Since the theory is a bit convoluted, let's take a look at a practical example. We lower the evaluation threshold and splitting granularity of large query transactions, force ordinary transactions to be marked as large-scale transactions, split large-scale transactions, and then execute show binlog event statements to view the event composition after splitting large-scale transactions.
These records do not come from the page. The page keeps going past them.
Relaxed structures from a DFT study of an adlayer of CH3 on Rh(111)

They can include metastable forms and reference structures, such as a clean host or a free molecule. Learned potentials proposed many of the starting structures, and made any amorphous part.

A slab (C13H39Rh64), relaxed in rev-vdW-DF2 with the first 32 atoms held:
116
Lattice="10.7803 0 0 -5.3901 9.336 0 0 0 22.5" pbc="T T F"
Rh 0 1.556 6
Rh 2.695 1.556 6
Rh 5.39 1.556 6
Rh 8.085 1.556 6
Rh -1.347 3.89 6
Rh 1.347 3.89 6
Rh 4.043 3.89 6
Rh 6.738 3.89 6
Rh -2.695 6.224 6
Rh 0 6.224 6
Rh 2.695 6.224 6
Rh 5.39 6.224 6
Rh -4.043 8.558 6
Rh -1.348 8.558 6
Rh 1.348 8.558 6
Rh 4.043 8.558 6
Rh 1.347 0.778 8.2
Rh 4.043 0.778 8.2
Rh 6.738 0.778 8.2
Rh 9.433 0.778 8.2
Rh 0 3.112 8.2
Rh 2.695 3.112 8.2
Rh 5.39 3.112 8.2
Rh 8.085 3.112 8.2
Rh -1.347 5.446 8.2
Rh 1.347 5.446 8.2
Rh 4.043 5.446 8.2
Rh 6.738 5.446 8.2
Rh -2.695 7.78 8.2
Rh 0 7.78 8.2
Rh 2.695 7.78 8.2
Rh 5.39 7.78 8.2
Rh 4.035 2.337 10.319
Rh 6.726 6.997 10.327
Rh 8.095 0.015 10.4
Rh 10.775 0 10.378
Rh 9.412 2.342 10.402
Rh 1.335 2.374 10.377
Rh 6.742 2.35 10.382
Rh -0.019 4.664 10.411
Rh 2.671 4.663 10.361
Rh 5.382 4.66 10.396
Rh 8.076 4.67 10.389
Rh -1.358 7.009 10.38
Rh 1.337 6.997 10.354
Rh 4.027 7.018 10.394
Rh -2.68 9.321 10.373
Rh -0.011 9.331 10.355
H 1.229 2.695 12.21
Rh -0.052 1.516 12.547
Rh 2.668 1.499 12.543
Rh 5.377 1.566 12.527
Rh -2.719 6.223 12.546
Rh -0.025 6.234 12.502
Rh 2.684 6.233 12.501
Rh 5.379 6.247 12.522
Rh -4.032 8.521 12.537
Rh 1.381 8.533 12.5
Rh -1.387 3.881 12.595
Rh 3.98 3.953 12.595
Rh 8.005 1.548 12.707
Rh 6.718 3.911 12.715
Rh 4.024 8.553 13.039
Rh -1.375 8.489 13.144
H 5.488 0.042 13.487
C 4.012 2.339 13.681
C 2.833 4.649 14.241
C -4.013 6.996 14.209
H 2.159 5.56 14.263
H 0.292 1.53 14.358
H 2.124 3.794 14.382
H 0.22 6.203 14.357
C 10.395 0.569 14.488
C -0.988 3.901 14.631
H -3.195 6.376 14.646
H 5.821 6.55 14.575
C -0.43 7.133 14.552
C 7.388 1.254 14.72
H 0.127 3.985 14.694
H -3.939 7.984 14.689
H 3.991 2.318 14.782
C 6.381 4.062 14.784
H 6.314 1.368 14.893
C 3.51 7.7 14.92
H 2.613 0.581 15.014
H 5.647 4.835 15.028
H 2.424 7.546 14.99
H 7.673 0.26 15.062
H 9.6 0.918 15.147
H -1.342 2.981 15.1
H -1.438 4.766 15.133
H 3.525 4.766 15.084
H 4.008 6.739 15.084
C -1.952 9.195 15.069
H -5.093 9.268 15.062
H 5.998 3.117 15.167
H -1.229 6.736 15.189
H 0.238 7.765 15.153
H 7.914 2.031 15.286
H 7.34 4.293 15.265
H 4.317 0.343 15.517
H -2.252 8.35 15.7
H 3.815 8.383 15.722
Rh 1.288 3.304 16.222
H 1.799 5.784 16.737
H 3.782 3.391 16.955
H 0.051 5.425 17.02
H 3.093 1.743 17.198
C 1.082 5.066 17.171
C 2.906 2.826 17.321
H 0.216 1.275 17.358
H -0.93 2.667 17.403
C 0.118 2.359 17.555
H 1.279 4.958 18.247
H 2.769 3.04 18.391
H 0.41 2.559 18.596

A slab (C13H39Rh64), relaxed in rev-vdW-DF2 with the first 32 atoms held:
116
Lattice="10.7803 0 0 -5.3901 9.336 0 0 0 22.5" pbc="T T F"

# When there is no large-scale transaction splitting
#consensus_large_trx=OFF

| master-bin.000001 |  456 | Consensus_log            |         1 |         515 | ##CONSENSUS FLAG: 0 TERM: 19 INDEX: 40 LENGTH: 509 RESERVE: 0'     |
| master-bin.000001 |  515 | Gcn                      |         1 |         547 | SET @@SESSION.INNODB_COMMIT_SEQ=1024                               |
| master-bin.000001 |  547 | Gtid                     |         1 |         626 | SET @@SESSION.GTID_NEXT= '64a87b61-0eb6-11ef-b4bd-0242c0a80505:11' |
| master-bin.000001 |  626 | Query                    |         1 |         714 | XA START X'7878',X'',1                                             |
| master-bin.000001 |  714 | Table_map                |         1 |         768 | table_id: 92 (d1.t1)                                               |
| master-bin.000001 |  768 | Write_rows               |         1 |         900 | table_id: 92 flags: STMT_END_F                                     |
| master-bin.000001 |  900 | Query                    |         1 |         986 | XA END X'7878',X'',1                                               |
| master-bin.000001 |  986 | XA_prepare               |         1 |        1024 | XA PREPARE X'7878',X'',1                                           |


# When large-scale transaction splitting is enabled
#consensus_large_trx=ON
#consensus_max_log_size=150
#consensus_large_trx_split_size=50
#consensus_large_event_split_size=150

| master-bin.000002 |  456 | Consensus_log            |         1 |         515 | ##CONSENSUS FLAG: 4 TERM: 13 INDEX: 8 LENGTH: 111 RESERVE: 0'     |
| master-bin.000002 |  515 | Gcn                      |         1 |         547 | SET @@SESSION.INNODB_COMMIT_SEQ=1024                              |
| master-bin.000002 |  547 | Gtid                     |         1 |         626 | SET @@SESSION.GTID_NEXT= '64a87b61-0eb6-11ef-b4bd-0242c0a80505:5' |
| master-bin.000002 |  626 | Consensus_log            |         1 |         685 | ##CONSENSUS FLAG: 4 TERM: 13 INDEX: 9 LENGTH: 88 RESERVE: 0'      |
| master-bin.000002 |  685 | Query                    |         1 |         773 | XA START X'7878',X'',1                                            |
| master-bin.000002 |  773 | Consensus_log            |         1 |         832 | ##CONSENSUS FLAG: 4 TERM: 13 INDEX: 10 LENGTH: 54 RESERVE: 0'     |
| master-bin.000002 |  832 | Table_map                |         1 |         886 | table_id: 92 (d1.t1)                                              |
| master-bin.000002 |  886 | Consensus_log            |         1 |         945 | ##CONSENSUS FLAG: 4 TERM: 13 INDEX: 11 LENGTH: 132 RESERVE: 0'    |
| master-bin.000002 |  945 | Write_rows               |         1 |        1077 | table_id: 92 flags: STMT_END_F                                    |
| master-bin.000002 | 1077 | Consensus_log            |         1 |        1136 | ##CONSENSUS FLAG: 4 TERM: 13 INDEX: 12 LENGTH: 86 RESERVE: 0'     |
| master-bin.000002 | 1136 | Query                    |         1 |        1222 | XA END X'7878',X'',1                                              |
| master-bin.000002 | 1222 | Consensus_log            |         1 |        1281 | ##CONSENSUS FLAG: 8 TERM: 13 INDEX: 13 LENGTH: 38 RESERVE: 0'     |
| master-bin.000002 | 1281 | XA_prepare               |         1 |        1319 | XA PREPARE X'7878',X'',1                                          |

In PolarDB-X DN, a complete transaction is marked by a Consensus_log. During large-scale transaction splitting, Consensus_log also assumes the role of the split transaction. When there is no large-scale transaction splitting, the transaction has only one Consensus_log. When large-scale transaction splitting is enabled, the transaction is encapsulated into six independent transaction blocks using a new Consensus_log based on each event.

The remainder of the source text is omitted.